To do: Find where "tetragonal Ni₉CuAl₂ intermetallic" appears in the records below, then return that line and every later line exactly, stopping only at the last line.

Collected data:
• • • • •

crystal, symmetry, theory, result, lab value
tetragonal PrMo2Si2C, P4/mmm, r2SCAN, a-axis length 4.224 Å; c-axis lattice parameter 5.445 Å; ρ_calc 6.853 g/cc; mean distance to the closest neighbouring atom 2.318 Å; minimum distance from Mo to its nearest neighbors 2.112 Å; longest Mo–X distance (X = first-shell neighbor) 2.112 Å, "a = 4.214, c = 5.409 Å (tetragonal CeCr2Si2C-type)"
monoclinic AlBiO3, C2/m, r2SCAN, a-axis length 9.663 Å; unit-cell edge length b 3.869 Å; c-axis lattice parameter 6.582 Å; ρ_calc 7.766 g/cc; mean distance to the closest neighbouring atom 1.938 Å; β (conventional cell) 99.21 deg, "AlBiO3 (perovskite, R3c): density 8.201 g/cm³ (from unit-cell volume)"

Calculated properties

We ran transition-state theory on rev-vdW-DF2//r2SCAN+rVV10 (no better than guessing on published processes) on the initial uptake of bis(ethylcyclopentadienyl)ruthenium after the inhibitor butanoic acid (100 Pa; a layer with a one-molecule gap in each cell wherever it stays, which leaves SiOCH with none) on bare Ru(0001) versus methylated amorphous SiO2 (a model of SiOCH), with 2.8 Si-CH3 and 1.4 OH per nm² (precursor at 10 Pa) (remark: this method missed its lab check on sticking probabilities; first steps on ideal surfaces, not a film's selectivity; one patch of a glass that a learned potential made; the limits are for a further step that takes 1 s or no time; the slab may have a lower form; this approach missed its lab check on selectivity; uptake on Ru(0001) is rough; uptake on SiOCH may be too high) and found that its log10 uptake-rate ratio, Ru(0001) over SiOCH, at 150 °C (lower bound) is -7.8 and its maximum log10 ratio of uptake rates, Ru(0001) over SiOCH, at 150 °C (upper bound) is -4.8.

Computed values

monoclinic Y₂PdZn intermetallic (P2₁/m, monoclinic) | r²SCAN | minimum palladium–zinc bond distance d_min 2.84 angstrom | minimum yttrium–palladium bond distance d_min 2.87 angstrom
tetragonal Sr₅Ga₂Ge (strontium gallium germanide) (I4/mcm, tetragonal) | r²SCAN | DOS at the Fermi level 0.48 per eV per atom
tetragonal Ni₉CuAl₂ intermetallic (P4/mmm, tetragonal) | r²SCAN | L* 84 | a* (CIELAB colour) -1 | CIELAB yellow-blue coordinate b* 1 | CIE 1976 a,b chroma 1
hexagonal CaInGa intermetallic (P6̄m2, hexagonal) | r²SCAN | C11 108 GPa | C12 38.8 GPa | C13 20.5 GPa | C33 81.1 GPa | C44 49.6 GPa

• • • • •

Written reply:
tetragonal Ni₉CuAl₂ intermetallic (P4/mmm, tetragonal) | r²SCAN | L* 84 | a* (CIELAB colour) -1 | CIELAB yellow-blue coordinate b* 1 | CIE 1976 a,b chroma 1
hexagonal CaInGa intermetallic (P6̄m2, hexagonal) | r²SCAN | C11 108 GPa | C12 38.8 GPa | C13 20.5 GPa | C33 81.1 GPa | C44 49.6 GPa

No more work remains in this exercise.